Is this problem solvable in polynomial time? Let's start with a picture: http://i.imgur.com/P1k8T.png
What you see here are boxes and circles inside the boxes. Each circle is connected to zero or more boxes. One box is the primary box, it's the grey one. Here is another example (the top box is the primary box): http://i.imgur.com/ibOIO.png (I apologize for the crappy drawings).
The goal is to select a subset of all circles such that:


*

*If a circle is selected, then all the boxes it is connected to must be selected.

*If a box is selected then one of the circles in it must be selected.

*The primary box is selected.

*The sum of the numbers in the selected circles is minimal.

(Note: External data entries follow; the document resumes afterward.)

Computed values

| Crystal | System | Theory | Remark | Result |
|---|---|---|---|---|
| a-Si<sub>3</sub>N<sub>4</sub> slab terminated by NH<sub>2</sub> (4.3 nm⁻²) and NH (4.3 nm⁻²) | tetrakis(ethylmethylamido)hafnium adsorbed on a full inhibitor layer of acetylacetone (enol) (bound by Hacac + NH2* → C5H7O2* + NH3; 3.4 per nm²), less one molecule per cell,, slab cell with a surface area of 1.16 nm² | transition-state theory on rev-vdW-DF2//r²SCAN+rVV10 | not checked against measurements; crowded by its periodic images; one patch of a glass that a learned potential made; the slab has a lower form; with estimated vibrations | Arrhenius E<sub>des</sub> for intact molecular desorption at 250 °C 0.96 eV; log10 k<sub>des</sub> (k<sub>des</sub> in s⁻¹) for desorption of the intact molecule at 150 °C 10.5; log10 k<sub>des</sub> (k<sub>des</sub> in s⁻¹) for desorption of the intact molecule at 250 °C 12.7 |
| a-HfO<sub>2</sub> with a surface OH coverage of 6.7 per nm² | H2O adsorbed on a full inhibitor layer of 3-hexyne (bound by hexyne + H* → C6H11*; 2.5 per nm²), slab cell with a surface area of 1.19 nm² | transition-state theory on ωB97M-V//r²SCAN+rVV10 | r2SCAN+rVV10 missed its lab check on layers' densities and losses; one patch of a glass that a learned potential made | Arrhenius E<sub>des</sub> for intact molecular desorption at 250 °C 0.92 eV; log10 k<sub>des</sub> (k<sub>des</sub> in s⁻¹) for desorption of the intact molecule at 150 °C 5.6; log10 k<sub>des</sub> (k<sub>des</sub> in s⁻¹) for desorption of the intact molecule at 250 °C 7.7; log10 k<sub>des</sub> (k<sub>des</sub> in s⁻¹) for desorption of the intact molecule at 350 °C 9.1; log10 k<sub>des</sub> (k<sub>des</sub> in s⁻¹) for desorption of the intact molecule at 450 °C 10.1 |
| amorphous SiO2 with 4.1 OH per nm² | acetic acid adsorbed, 1.45 nm² cell | transition-state theory on HSE06-D3(BJ)//r²SCAN+rVV10 | not checked against measurements; one patch of a glass that a learned potential made; the slab has a lower form | Arrhenius E<sub>des</sub> for intact molecular desorption at 250 °C 1.01 eV; log10 k<sub>des</sub> (k<sub>des</sub> in s⁻¹) for desorption of the intact molecule at 150 °C 5.7; log10 k<sub>des</sub> (k<sub>des</sub> in s⁻¹) for desorption of the intact molecule at 250 °C 8.0; log10 k<sub>des</sub> (k<sub>des</sub> in s⁻¹) for desorption of the intact molecule at 350 °C 9.6; log10 k<sub>des</sub> (k<sub>des</sub> in s⁻¹) for desorption of the intact molecule at 450 °C 10.7 |
| bare W(110) | (tert-butylimido)tris(dimethylamido)tantalum adsorbed on a full inhibitor layer of aniline (bound by aniline → C6H6N* + ½ H2; 2.0 per nm²), 1.48 nm² cell | transition-state theory on rev-vdW-DF2//r²SCAN+rVV10 | not checked against measurements; with estimated vibrations | Arrhenius E<sub>des</sub> for intact molecular desorption at 250 °C 0.84 eV; log10 k<sub>des</sub> (k<sub>des</sub> in s⁻¹) for desorption of the intact molecule at 150 °C 9.7; log10 k<sub>des</sub> (k<sub>des</sub> in s⁻¹) for desorption of the intact molecule at 250 °C 11.6; log10 k<sub>des</sub> (k<sub>des</sub> in s⁻¹) for desorption of the intact molecule at 350 °C 12.9 |
| Ru(0001) (clean surface) | isopropoxodimethylaluminium adsorbed on a full inhibitor layer of bis(dimethylamino)dimethylsilane (bound by SiMe2(NMe2)2 → SiC6H17N2* + ½ H2; 1.9 per nm²), slab cell with a surface area of 1.57 nm² | transition-state theory on rev-vdW-DF2//r²SCAN+rVV10 | not checked against measurements; with estimated vibrations | Arrhenius E<sub>des</sub> for intact molecular desorption at 250 °C 1.03 eV; log10 k<sub>des</sub> (k<sub>des</sub> in s⁻¹) for desorption of the intact molecule at 150 °C 7.3; log10 k<sub>des</sub> (k<sub>des</sub> in s⁻¹) for desorption of the intact molecule at 250 °C 9.7; log10 k<sub>des</sub> (k<sub>des</sub> in s⁻¹) for desorption of the intact molecule at 350 °C 11.2 |
| a-Al<sub>2</sub>O<sub>3</sub> with a surface OH coverage of 7.2 per nm² | W(CO)6 adsorbed on a full inhibitor layer of (dimethylamino)trimethylsilane (bound by SiMe3(NMe2) + H* → SiC3H9* + C2H7N; 2.7 per nm²), slab cell with a surface area of 1.11 nm² | transition-state theory on rev-vdW-DF2//r²SCAN+rVV10 | not checked against measurements; one patch of a glass that a learned potential made; the slab has a lower form; with estimated vibrations | Arrhenius E<sub>des</sub> for intact molecular desorption at 250 °C 0.43 eV; log10 k<sub>des</sub> (k<sub>des</sub> in s⁻¹) for desorption of the intact molecule at 150 °C 11.4; log10 k<sub>des</sub> (k<sub>des</sub> in s⁻¹) for desorption of the intact molecule at 250 °C 12.4; log10 k<sub>des</sub> (k<sub>des</sub> in s⁻¹) for desorption of the intact molecule at 350 °C 13.1 |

In the top picture the optimal selection of circles has been colored blue. In the bottom picture there are two optimal solutions: select the 3 in the top box and the 1 in the right box. Other solution: select the 2 in the top box, the 1 in the left box and the 1 in the right box.
My question is: is this solvable in polynomial time, or if not is it possible to approximate it? If the graph is tree structured then dynamic programming can solve the problem, but diamond structures seem to complicate the problem.
I have asked this problem on stackoverflow.com, but that doesn't seem to get very far and I thought maybe this is a more appropriate place?
 A: Not an answer, but this sounds strongly like an and-or evaluation problem. The boxes are OR nodes and the circles are AND nodes, and you're trying to find something like a min-weight satisfying assignment. 
A: There is a straightforward encoding of 3-SAT into this problem, which means that unless P=NP, no, there cannot be a polynomial-time algorithm that solves it. The encoding can be constructed as follows. Given a formula $\phi=\psi_1\wedge\dots\wedge\psi_k$ in conjunctive normal form over propositional variables $v_1,\dots,v_n$, you have the following boxes:


*

*For each $v_i$, two boxes $A_i, B_i$ representing the literals $v_i$ and $\neg v_i$. Both contain a single unit-weight circle. 

*Also for each $v_i$, a box $C_i$ representing the law of the excluded middle: This box contains two circles with weight 0, one connected to $A_i$, the other to $B_i$.

*For each clause $\psi_j=l_1\vee l_2 \vee l_3$, a box $D_j$ containing three weight-0 circles connected to the corresponding $A_i$ or $B_i$.

*The root box, containing a single weight-0 circle connected to all the $C_i$ and $D_j$.


This can be done in time linear in the size of $\phi$.
Then a set of circles satisfying your constraints must contain at least one of $A_i,B_i$ for all $i$, and has weight $n$ if and only if it corresponds to a valid valuation of the $v_i$ which satisfies $\phi$. In particular, satisfiability of $\phi$ can be decided by checking if the minimum weight solution has weight $n$.